On Thu, Aug 20, 2015 at 1:16 PM, Peter Geoghegan <pg@heroku.com> wrote:
On Thu, Aug 20, 2015 at 12:42 PM, Feng Tian <ftian@vitessedata.com> wrote: > Just a quick anecdotal evidence. I did similar experiment about three years > ago. The conclusion was that if you have SSD, just do quick sort and > forget the longer runs, but if you are using hard drives, longer runs is the > winner (and safer, to avoid cliffs). I did not experiment with RAID0/5 on > many spindles though. > > Not limited to sort, more generally, SSD is different enough from HDD, > therefore it may worth the effort for backend to "guess" what storage device > it has, then choose the right thing to do.
The devil is in the details. I cannot really comment on such a general statement.
I would be willing to believe that that's true under unrealistic/unrepresentative conditions. Specifically, when multiple passes are required with a sort-merge strategy where that isn't the case with replacement selection. This could happen with a tiny work_mem setting (tiny in an absolute sense more than a relative sense). With an HDD, where sequential I/O is so much faster, this could be enough to make replacement selection win, just as it would have in the 1970s with magnetic tapes.
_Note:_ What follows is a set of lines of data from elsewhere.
Surrogate-model predictions

{"formula": "monoclinic HfO2", "case": "nearest-neighbour pair of a single N interstitial and a single Cu interstitial", "xc": "ML-estimated HSE06", "neutral binding energy [eV]": 3.28}
{"formula": "β-Ga2O3", "sg": "C2/m", "case": "Fe on Ga's site next to Mo on Ga's site", "xc": "ML-predicted HSE06", "remark": "shallow levels aren't counted", "energy of the +3/+2 transition below the conduction band bottom [eV]": 2.94}
{"formula": "4H-SiC", "case": "Be on C's site next to interstitial K", "xc": "ML-estimated HSE06", "stabilization energy of the pair in Be_C(-2) + K_i(+1) → Be_C–K_i(-1) [eV]": 1.58}
{"formula": "monoclinic ZrO2", "case": "complex of molybdenum substituting for zirconium and a H_i interstitial", "xc": "surrogate HSE06", "remark": "shallow levels aren't counted", "transition level above valence band (+3/+2) [eV]": 2.6}
{"formula": "InGaZnO4", "sg": "P2/m", "case": "Re substituting for In with the Li-on-Zn substitution as its nearest neighbour, an ordered alloy", "xc": "ML-HSE06", "remark": "shallow levels aren't counted", "transition level above valence band (+1/0) [eV]": 2.48}
{"formula": "c-Si", "case": "complex formed by a substitutional N dopant and a vanadium interstitial defect", "xc": "ML-HSE06 hybrid DFT", "remark": "shallow levels aren't counted", "E(+1/0) - E_VBM [eV]": 0.54}
{"formula": "wurtzite BeO", "case": "In on Be's site next to interstitial F", "xc": "surrogate HSE06", "remark": "shallow levels aren't counted", "+1/0 charge-state transition energy above the VBM [eV]": 1.32}
{"formula": "β-Si3N4", "case": "H atom at an interstitial site beside an extra, interstitial C atom", "xc": "estimated HSE06", "remark": "shallow levels aren't counted", "ε(0/-1) measured down from the conduction band edge [eV]": 2.71}
{"formula": "wurtzite GaN", "sg": "P63mc", "case": "C on Ga's site next to La on Ga's site", "xc": "estimated HSE06", "remark": "shallow levels aren't counted", "+2/+1 level relative to the VBM [eV]": 0.33}
{"formula": "HfZrO4", "sg": "Pc", "case": "single Re atom replacing Hf paired with a vacancy left by a missing O atom at nearest-neighbour distance, an ordered alloy", "xc": "ML-estimated HSE06", "binding energy for Re_Hf(0) + v_O(+1) → Re_Hf–v_O(+1) [eV]": 0.68}
{"formula": "zinc-blende GaAs", "case": "1NN complex of interstitial Fe with Mo occupying one Ga site", "xc": "ML-estimated HSE06", "defect-pair binding energy for Mo_Ga(0) + Fe_i(0) → Mo_Ga–Fe_i(0) [eV]": 0.47}
{"formula": "ZnSe", "sg": "F-43m", "case": "+3 state of F(Se) diffusing via V(Se), zinc-blende", "xc": "ML-predicted r2SCAN", "migration barrier [eV]": 1.5}
{"formula": "h-BN", "sg": "P63/mmc", "case": "single Y atom replacing B and La substituting for B side by side", "xc": "surrogate HSE06", "fixed-charge binding energy (q = +1) [eV]": 1.28}
{"formula": "θ-Al2O3", "case": "P on O moving with a neighbouring V_O, q = -1", "xc": "ML-HSE06", "energy barrier for diffusion (excluding formation) [eV]": 4.46}
{"formula": "zircon (ZrSiO4)", "case": "1NN complex of substitutional Mg on the Si site with a vacancy on the O sublattice", "xc": "estimated HSE06", "remark": "shallow levels aren't counted", "transition level above valence band (+2/0) [eV]": 0.97}
{"formula": "α-quartz SiO2", "case": "Mg on Si's site next to interstitial O", "xc": "estimated HSE06", "stabilization energy of the pair in Mg_Si(-1) + O_i(0) → Mg_Si–O_i(-1) [eV]": 1.98}
{"formula": "GeO2", "sg": "P3121", "case": "As in interstitial configuration, q = +1, α-quartz", "xc": "estimated r2SCAN", "hopping barrier for long-range diffusion [eV]": 0.91}
{"formula": "TiO2", "sg": "I41/amd", "case": "Sn migration by the interstitial mechanism, anatase, charge +2", "xc": "surrogate HSE06", "activation energy for migration [eV]": 1.27}
{"formula": "wurtzite AlN", "sg": "P63mc", "case": "single Cl atom replacing N directly beside substitutional S on the N site", "xc": "ML-predicted HSE06", "remark": "shallow levels aren't counted", "location of ε(+2/+1) above the valence band edge [eV]": 4.23}
{"formula": "La2O3", "sg": "P-3m1", "case": "Re hopping via vacancies, hexagonal, on La's site, paired with a vacancy of La, charge +1", "xc": "ML-predicted HSE06", "rate-limiting migration barrier [eV]": 2.31}
{"formula": "sphalerite-type CdTe", "case": "complex of Sn at a site normally held by Cd and an interstitial Cr atom at nearest-neighbour separation", "xc": "surrogate HSE06", "neutral complex dissociation energy [eV]": 0.44}
{"formula": "rhombohedral LaAlO3", "case": "Na-on-Al substitution as a nearest neighbour of substitutional F on the O site", "xc": "estimated HSE06", "Fermi-level-dependent binding energy at mid-gap [eV]": 0.87}
{"formula": "bixbyite Sc2O3", "case": "B_Sc bound to a nearest-neighbour Sc vacancy carrying total charge -3", "xc": "ML-r2SCAN", "migration energy [eV]": 1.93}
{"formula": "bixbyite In2O3", "case": "Cl at an interstitial site with the In monovacancy as its nearest neighbour", "xc": "ML-predicted HSE06", "neutral-state association energy [eV]": 2.35}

As I've said, the solution is to simply avoid multiple passes, which should be possible in virtually all cases because of the quadratic growth in a classic hybrid sort-merge strategy's capacity to avoid multiple passes (growth relative to work_mem's growth). Once you ensure that, then you probably have a mostly I/O bound workload, which can be made faster by adding sequential I/O capacity (or, on the Postgres internals side, adding asynchronous I/O, or with memory prefetching). You cannot really buy a faster CPU to make a degenerate heapsort faster. -- Peter Geoghegan
Agree everything in principal,except one thing -- no, random IO on HDD in 2010s (relative to CPU/Memory/SSD), is not any faster than tape in 1970s. :-)